Abstract: Identifying anomalous observations has important business impacts across all industries. None more than in the world of fraud detection where some observations are intentionally trying to hide, which is different than most rare event problems that exist in modeling. This talk will highlight some modern approaches to anomaly detection – local outlier factors, isolation forests, and classifier adjusted density estimation (CADE). All of these techniques have foundations in places that were not originally anomaly detection. Local outlier factors are derived from k-nearest neighbors. Isolation forests have their foundation in tree based algorithms. CADE was originally designed as an improvement / variation on kernel density estimation. However, all of these have been shown to have great abilities to find anomalous observations in a data set. The local outlier factor uses k-nearest neighbors to identify not only observations that are far away from the main group, but also far enough from isolated groups as well. Isolation forests use tree based approaches to randomly split data to find out how quickly an observation can be isolated from the group. CADE helps identify observations that appear as anomalies compared to the distribution of the rest of the observations in a data set in a single or multiple dimensional context. The best part about CADE is that it can also highlight the variables that most distinctly separate that observation from the rest which allows investigators to better explore the anomaly in question.
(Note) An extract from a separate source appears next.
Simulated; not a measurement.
{"formula": "LiCu3O2", "space_group": "Ibam", "property": "effective masses", "method": {"name": "r²SCAN without spin–orbit coupling or phonons, as the bare bands' conductivity masses, averaged over each edge's carriers at 300 K", "program": "The DFT code and BoltzTraP2 26.3.1"}, "notes": ["A carrier's mass is the harmonic mean over directions.", "The distance to the next band is the least at one k-point, among the states within 0.1 eV of the edge.", "The remaining notes are on the crystal's structure and ground state.", "r²SCAN binds monovalent Cu in oxides too weakly against divalent Cu and the metal, by about 0.1 eV for each Cu atom in our test against measurement. So it makes Cu₂O unstable against CuO and Cu, though the real one is stable.", "r²SCAN puts Cu's and Ag's filled d levels too high, so such a compound's gap is typically 0.8 to 1.5 eV too narrow, and can close."], "caution": "Some of these results are doubtful; see the notes after them.", "values": {"electron_mass_mₑ": 0.28, "electron_masses_by_direction_mₑ": {"along b": 0.19, "along c": 0.3, "along a": 0.44}, "electron_density_of_states_mass_mₑ": 0.28, "effective_density_of_conduction_states_at_300_K_per_cm3": 3.7e+18, "conduction_bottom_at": "Γ", "distance_to_the_next_conduction_band_eV": 0.36, "hole_mass_mₑ": 1.1, "hole_masses_by_direction_mₑ": {"along c": 0.53, "along a": 1.7, "along b": 5.7}, "hole_density_of_states_mass_mₑ": 1.5, "effective_density_of_valence_states_at_300_K_per_cm3": 4.5e+19, "valence_top_at": "Γ", "distance_to_the_next_valence_band_eV": 0.08}, "structure": {"cell": {"a": 5.575, "b": 9.06, "c": 5.198}, "sites": [["Li", "4a", 0, 0, 0.25], ["Cu", "4d", 0.5, 0, 0], ["Cu", "8e", 0.25, 0.25, 0.25], ["O", "8j", 0.2067, 0.1047, 0]], "relaxed_in": "r²SCAN", "starting_structure": "a calculated one, made by putting other elements into a structure from the Materials Project or the Crystallography Open Database and relaxing it with the learned potential PET-OMat"}, "ground_state": {"method": "r²SCAN", "program": "dft", "energy_above_hull_meV_per_atom": 13, "magnetic_order": "none"}, "notes_on_the_results": {"notes": ["The gap of these bands, 0.94 eV, is well under HSE06's with spin–orbit coupling, 1.86, so a light band's mass is probably too light."], "on_the_method": {"known_error": "These bands' gap is far from HSE06's, which our tests don't cover, and a light band's mass can then be off by a factor of two or more."}}, "run_times": {"this_property": ["r²SCAN single point with band energies (12 atoms, 180 k-points, bands at 77 k-points): 11 s on 4 vCPUs (AMD EPYC).", "r²SCAN single point with band energies, 5 runs (12 atoms, 180 k-points): from 5 s (bands at 147 k-points) to 16 s (bands at 254 k-points) on 16 vCPUs (Intel Xeon), summing to 54 s.", "BoltzTraP2, band interpolation and Boltzmann transport (12 atoms, 5 bands, 686 irreducible k-points): 29 s on 4 vCPUs (AMD EPYC).", "Together these used 17 vCPU-minutes."]}}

This talk will highlight these approaches as well as demonstrate the approaches using open source software.
Bio: A Teaching Associate Professor in the Institute for Advanced Analytics, Dr. Aric LaBarr is passionate about helping people solve challenges using their data. There he helps design the innovative program to prepare a modern work force to wisely communicate and handle a data-driven future at the nation's first Master of Science in analytics degree program. He teaches courses in predictive modeling, forecasting, simulation, financial analytics, and risk management.
Previously, he was Director and Senior Scientist at Elder Research, where he mentored and lead a team of data scientists and software engineers. As director of the Raleigh, NC office he worked closely with clients and partners to solve problems in the fields of banking, consumer product goods, healthcare, and government.
Dr. LaBarr holds a B.S. in economics, as well as a B.S., M.S., and Ph.D. in statistics — all from NC State University.